Dobson’a acquisition was easy to spot

Last week on this same blog, I wrote about Dobson Communications Corp. exploring strategic options, including the sale of the company (see related story). It turned out that all comments on my review on Dobson were right on target. It was pretty obvious it was a happy story for everybody. We foresaw Dobson should sale the company for a considerable profit (especially in these market conditions), whereas any big wireless carrier that would buy them would gain additional cellular coverage without making huge capital investments.

Last Friday, AT&T Inc. agreed to purchase wireless carrier Dobson for approximately $2.8 billion in cash. The price represents a nearly 17% premium over Dobson's share price as of last Thursday. Including net debt as of the first quarter of 2007, the total transaction value is approximately $5.1 billion. Some Dobson investors were hoping for a strategic buyer such as AT&T to emerge, betting that such a company could manage a larger premium over Dobson's share price than a potential private-equity buyer.

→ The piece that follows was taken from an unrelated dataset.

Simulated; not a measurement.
{"material": "amorphous Al₀.₇Hf₀.₃O₁N₀.₄₃ on 4H-SiC", "family": "amorphous insulators on GaN and silicon carbide", "design": {"channel": "4H-SiC", "host": "Al", "guest": "Hf", "share": 0.3, "nitrogen": 0.3}, "what": "one periodic stack of amorphous Al₀.₇Hf₀.₃O₁N₀.₄₃ and 4H-SiC(0001), with two interfaces", "formula": "Al33Hf14C120H24N23O55Si120", "method": "Quenched from the melt with the learned potential PET-MAD, and partly relaxed in r²SCAN with the channel's inner planes held. The barriers use this stack's line-up, HSE06 edges for the channel, and dielectric-dependent PBE0 edges for the vibrating glass. The channel is two mirrored halves, whose backs are capped with hydrogen and face each other across a gap.", "check_against_measurements": {"summary": "Barriers for holes were compared with 18 photoemission values from three groups, mostly of simple oxides on GaN. A change of insulator within one group's values was 0.63 eV off, against 1.03 eV for predicting no change, but among the metal oxides alone it was hardly better than predicting no change. Barriers for electrons failed the same check (1.6 eV off, no better than no change), and oxynitrides, the interface's own dipole and the other properties are unchecked.", "properties": {"barrier for holes": {"bar": "missed, with an error in a change of 0.63 eV, where 0.5 was allowed and predicting no change gives 1.03", "least_change_taken_as_resolved": "0.65 eV"}}, "failed": {"barrier for electrons": "an error in a change of 1.63 eV, against a bar of 0.50 and 1.60 for predicting no change"}}, "known_limit": "Against 12 measured cases on GaN and SiC, ten of this method's conduction edges were within about 0.8 eV, as often high as low. MgO's was about 3 eV too low, and that of an oxide of Al and Ti 1.5 eV too high. So a change in the barrier for electrons between insulators was no better than predicting none.", "caveats": ["By our own rule, a cell is partly crystallised if its cations' strongest Bragg peak is over half a perfect crystal's. Glassy ones have 0.15 to 0.4 of it, and some lie between.", "The hybrid's gaps of these glasses can miss those of real films by about 2 eV either way. Silica's is 9.9 eV against a measured 8.9 (Afanas'ev and Stesmans, 2000), and MgO's barriers on GaN are 2.3 eV for holes and 0.1 for electrons, against a measured 1.2 and 2.8 (Supardan and colleagues, 2019)."], "against_photoemission": "This very pair wasn't compared. In the check's Al₂Hf₂O₇ on 4H-SiC, the insulator's conduction edge over the channel's valence edge is 0.24 eV below one group's measured value, and the barrier for holes is 1.01 eV above one group's measured value. Nitrogen moves the valence edge, and this design may miss by another amount.", "quench_ps": 13.8, "partly_crystallised": false, "strongest_bragg_peak_of_the_cations": 0.237, "barriers_ev": {"electrons": 0.339, "holes": 1.586}, "r2scan_gap_at_one_k_point_ev": 2.411, "largest_force_left_ev_angstrom": 0.084, "structure_from_learned_potential": {"lattice_angstrom": [[9.228, 5.328, 0.0], [-9.228, 5.328, 0.0], [0.0, 0.0, 45.011]], "sites_fractional": [["Si", 0.9975, 0.5004, 0.6067], ["Si", 0.1652, 0.8339, 0.6059], ["Si", 0.9983, 0.9989, 0.6088], ["Si", 0.1647, 0.3338, 0.6119], ["Si", 0.3329, 0.6653, 0.6078], ["Si", 0.332, 0.1656, 0.6119], ["Si", 0.4957, 0.4965, 0.6096], ["Si", 0.6625, 0.8296, 0.6099], ["Si", 0.4977, 0.998, 0.6081], ["Si", 0.661, 0.3296, 0.61], ["Si", 0.8335, 0.6673, 0.6077], ["Si", 0.83, 0.1633, 0.6117], ["C", 0.1653, 0.6661, 0.594], ["C", 0.3322, 0.0012, 0.5942], ["C", 0.1664, 0.1676, 0.5965], ["C", 0.3306, 0.4979, 0.5952], ["C", 0.4991, 0.8319, 0.5943], ["C", 0.496, 0.3302, 0.5957], ["C", 0.6647, 0.664, 0.5956], ["C", 0.8306, 0.9985, 0.5962], ["C", 0.6659, 0.1651, 0.5959], ["C", 0.8295, 0.4982, 0.5947], ["C", 0.9981, 0.8327, 0.5939], ["C", 0.9967, 0.3308, 0.5963], ["Si", 0.1667, 0.6666, 0.5522], ["Si", 0.3334, 0.0011, 0.5527], ["Si", 0.1672, 0.1675, 0.554], ["Si", 0.3327, 0.4991, 0.5533], ["Si", 0.5002, 0.8331, 0.5528], ["Si", 0.4986, 0.3322, 0.5536], ["Si", 0.6659, 0.6661, 0.5532], ["Si", 0.8327, 0.0002, 0.5537], ["Si", 0.667, 0.1665, 0.5535], ["Si", 0.832, 0.4993, 0.5527], ["Si", 0.9995, 0.8334, 0.5523], ["Si", 0.9992, 0.332, 0.5536], ["C", 0.1667, 0.5, 0.539], ["C", 0.3333, 0.8333, 0.539], ["C", 0.1667, 1.0, 0.539], ["C", 0.3333, 0.3333, 0.539], ["C", 0.5, 0.6667, 0.539], ["C", 0.5, 0.1667, 0.539], ["C", 0.6667, 0.5, 0.539], ["C", 0.8333, 0.8333, 0.539], ["C", 0.6667, 1.0, 0.539], ["C", 0.8333, 0.3333, 0.539], ["C", 0.0, 0.6667, 0.539], ["C", 0.0, 0.1667, 0.539], ["Si", 0.1667, 0.5, 0.497], ["Si", 0.3333, 0.8333, 0.497], ["Si", 0.1667, 1.0, 0.497], ["Si", 0.3333, 0.3333, 0.497], ["Si", 0.5, 0.6667, 0.497], ["Si", 0.5, 0.1667, 0.497], ["Si", 0.6667, 0.5, 0.497], ["Si", 0.8333, 0.8333, 0.497], ["Si", 0.6667, 1.0, 0.497], ["Si", 0.8333, 0.3333, 0.497], ["Si", 0.0, 0.6667, 0.497], ["Si", 0.0, 0.1667, 0.497], ["C", 0.1667, 0.6667, 0.4829], ["C", 0.3333, 0.0, 0.4829], ["C", 0.1667, 0.1667, 0.4829], ["C", 0.3333, 0.5, 0.4829], ["C", 0.5, 0.8333, 0.4829], ["C", 0.5, 0.3333, 0.4829], ["C", 0.6667, 0.6667, 0.4829], ["C", 0.8333, 0.0, 0.4829], ["C", 0.6667, 0.1667, 0.4829], ["C", 0.8333, 0.5, 0.4829], ["C", 0.0, 0.8333, 0.4829], ["C", 0.0, 0.3333, 0.4829], ["Si", 0.1667, 0.6667, 0.441], ["Si", 0.3333, 0.0, 0.441], ["Si", 0.1667, 0.1667, 0.441], ["Si", 0.3333, 0.5, 0.441], ["Si", 0.5, 0.8333, 0.441], ["Si", 0.5, 0.3333, 0.441], ["Si", 0.6667, 0.6667,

AT&T seemed to be at the right place at the right time. Dobson offers access to markets where cellular penetration is not as high as in major metropolitan markets, thus leaving more room for future growth. And even though roaming partnerships with larger wireless carriers will be difficult to maintain, AT&T expects to save about $2.5 billion through overhead cuts and reduced "roaming" expenses.

In the past years, AT&T made several large deals that expanded its wireless and landline reach, such as the acquisitions of AT&T Wireless and BellSouth Corp. However, consolidation in the telecom industry has left AT&T and other large operators with fewer options for big acquisitions. But there are many small wireless and wireline carriers for them to chase. Some observer's on Wall Street have said a broader "roll-up" of such rural carriers could be in store.